(Exercise details)
Decide whether each of these statements agrees with the text on exascale workflow scalability. For each one, reply yes or no and quote the deciding words of the text exactly.
1. The Zarr data format is optimized for cloud storage options.
2. The file system created with BeeOND remains in place after the job.
3. The High Performance Storage Tier offers fast access to data stored in the SCRATCH file system.

Activity 2 - Exascale Workflow Scalability

Earth system modeling becomes more and more data-limited, both in terms of data volume and throughput. As part of a common vision for exascale Earth system modeling in the Helmholtz Association, the activity group Exascale Workflow Scalability rethinks traditional ways of storing, analyzing, and sharing data to enable scalable and performance-portable solutions for big data workflows on modern supercomputing architectures. Novel object storage concepts allowing for fast data access, cloud solutions for data services, and data mining and ML methods to automatically annotate and enrich data with descriptive metadata will be further explored.

Storage concepts for exascale

Facing the ever-growing storage demands from ESM output data in the km range, paired with the necessity of post-processing, analyzing, sharing and publishing of such data or its sub-datasets, new concepts for effective storage and staging will be investigated:

Lossless / Lossy data compression

Data compression is a traditional way to reduce large datasets. Ideally, data compression and decompression is fast and reliable in the sense of bit-wise reproducibility of original data. Depending on the precision of the data produced, but also on the intention of its usage, lossy data compression can be considered to reduce data size. We will explore here compression options with netCDF incl. more suited backend data formats such as the Zarr data format. The Zarr data format will be supported by the official netCDF format in the near future and is optimized for cloud storage options like s3 object storages. Further, it allows more easily to exchange of compression algorithms and enables fast testing of different algorithms.

SSD-based fast storage tiers (node-local or cache-based layer)

The High Performance Storage Tier (HPST) at JSC ( https://apps.fz-juelich.de/jsc/hps/juwels/cscratch.html ) acts as an NVMe-based cache layer on top of JUST, offering fast access to data stored in the SCRATCH file system. This added storage sub-system further closes the gap between the GPFS file system on one hand and the compute systems on the other. Data analysis and I/O-intensive applications, in particular read-intensive AI workloads, can greatly benefit from staging data to a faster storage tier. We will here explore the potential benefits of such SSD-based storage layers, either on cache or node-local, for typical ESM data workflows.

Node-local approaches allows for decentralized output generation of climate simulations. Each node has a local storage device which can be used for write and read operations. The output will then be merged in a concurrent process. The “Hochleistungsrechner Karlsruhe” (HoreKa) at KIT supports this on-demand filesystem using BeeOND (https://www.nhr.kit.edu/userdocs/horeka/filesystems/#beeond-beegfs-on-demand). The file system is created during job startup and purged after your job. BeeOND/BeeGFS can be used like any other parallel file system. Tools like cp or rsync can be used to copy data in and out.

Data staging and file size handling, HDF cloud and object storage applications

Intelligent ways of staging data on different layers of the HPC storage systems can greatly help to accelerate data access. Various data access patterns lead to notable differences in access time, which can possibly overcome by optimizing file sizes, storage formats and its chunking. Starting from the concept of DestinE data bridges, we will explore FDB to handle ESM data beyond ECMWF’s IFS model. Recommendations for file sizes and chunking will be developed as well as alternatives to netCDF (e.g. data cubes and Zarr files) will be investigated.

(Data block)
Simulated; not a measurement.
{"formula": "C6H11I3N2", "space_group": "P-1", "property": "effective masses", "method": {"name": "r²SCAN+rVV10 without spin–orbit coupling or phonons, as the bare bands' conductivity masses, averaged over each edge's carriers at 300 K", "program": "The DFT code and BoltzTraP2 26.3.1"}, "notes": ["A carrier's mass is the harmonic mean over directions.", "The distance to the next band is the least at one k-point, among the states within 0.1 eV of the edge.", "Spin–orbit coupling on its heavy atoms can change the masses markedly.", "Values are capped at 50 mₑ. A heavier mass is only rough, and the interpolation's noise can make it far too light.", "Coordinates of k are in the reciprocal axes of the conventional cell.", "The remaining notes are on the crystal's structure and ground state.", "With spin–orbit coupling a gap in r²SCAN+rVV10 is usually too narrow, so it needn't be nearer the real one than the gap without."], "caution": "Some of these results are doubtful; see the notes after them.", "values": {"electron_mass_mₑ": 0.41, "electron_masses_by_direction_mₑ": {"along b": 0.14, "at 15° from the normal to the ab plane": "over 50", "at 3° from the normal to the bc plane": "over 50"}, "electron_density_of_states_mass_mₑ": 5.0, "effective_density_of_conduction_states_at_300_K_per_cm3": 2.8e+20, "conduction_bottom_at": "zone-boundary point k = (0.5, −0.5, 0.5)", "distance_to_the_next_conduction_band_eV": 0.0, "hole_mass_mₑ": 3.7, "hole_masses_by_direction_mₑ": {"at 6° from b": 1.4, "at 6° from the normal to the bc plane": 14, "at 13° from the normal to the ab plane": 40}, "hole_density_of_states_mass_mₑ": 6.7, "effective_density_of_valence_states_at_300_K_per_cm3": 4.3e+20, "valence_top_at": "zone-boundary point k = (0.5, −0.5, 0.5)", "distance_to_the_next_valence_band_eV": 0.0}, "structure": {"cell": {"a": 7.649, "b": 9.564, "c": 9.685, "alpha": 117.01, "beta": 92.5, "gamma": 107.04}, "sites": [["C", "2i", 0.14, 0.189, 0.1635], ["C", "2i", 0.1742, 0.8412, 0.2093], ["C", "2i", 0.177, 0.6204, 0.2774], ["C", "2i", 0.2125, 0.3735, 0.284], ["C", "2i", 0.2524, 0.5836, 0.0496], ["C", "2i", 0.2604, 0.4527, 0.0681], ["H", "2i", 0.0002, 0.1515, 0.0974], ["H", "2i", 0.0268, 0.8163, 0.1716], ["H", "2i", 0.1367, 0.6734, 0.39], ["H", "2i", 0.1311, 0.1194, 0.2278], ["H", "2i", 0.1255, 0.4021, 0.3719], ["H", "2i", 0.2204, 0.9326, 0.3349], ["H", "2i", 0.2332, 0.1554, 0.0817], ["H", "2i", 0.2583, 0.8894, 0.1421], ["H", "2i", 0.2796, 0.6128, 0.9558], ["H", "2i", 0.2983, 0.3468, 0.9933], ["H", "2i", 0.3558, 0.4137, 0.3458], ["N", "2i", 0.201, 0.6867, 0.1815], ["N", "2i", 0.2114, 0.4775, 0.2101], ["I", "2i", 0.2788, 0.2926, 0.6282], ["I", "2i", 0.302, 0.0243, 0.6904], ["I", "2i", 0.3262, 0.7435, 0.734]], "relaxed_in": "r²SCAN+rVV10", "starting_structure": "a measured one from the Crystallography Open Database"}, "ground_state": {"method": "r²SCAN+rVV10", "program": "dft", "energy_above_hull_meV_per_atom": 172, "magnetic_order": "none"}, "notes_on_the_results": {"notes": ["Electrons, whose edge lies at the zone-boundary point k = (0.5, −0.5, 0.5): 0.14 mₑ along b, 69 at 15° from the normal to the ab plane and 290 at 3° from the normal to the bc plane, with a harmonic mean of 0.41. Their density-of-states mass, with all bands and valleys, is 4.97 mₑ. At the edge's own wavevector, the next band lies 0.01 eV higher. Among the states within 0.1 eV of the edge, that vertical distance falls to zero.", "The remaining notes are on the crystal's structure and ground state.", "In our tests on crystals of molecules, so narrow a gap in r²SCAN+rVV10 was typically 25 to 40% narrower than HSE06's, which may itself be too narrow."], "on_the_method": {"known_error": "We have no test on crystals of molecules or on bands as narrow as its holes', whose masses depend strongly on the functional, and whose real carriers often hop as small polarons."}}, "run_times": {"this_property": ["r²SCAN+rVV10 single point with band energies, 7 runs (44 atoms, 3×3×3 k-mesh): from 7 s (bands at 2 k-points) to 74 s (bands at 320 k-points) on 16 vCPUs, summing to 4.3 min.", "BoltzTraP2, band interpolation and Boltzmann transport (44 atoms, 8 bands, 671 irreducible k-points): 26 s on 4 vCPUs (AMD EPYC).", "Together these used 71 vCPU-minutes."]}}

(Answer to this exercise)
1. Yes: "is optimized for cloud storage options like s3 object storages"
2. No: "The file system is created during job startup and purged after your job."
3. Yes: "offering fast access to data stored in the SCRATCH file system"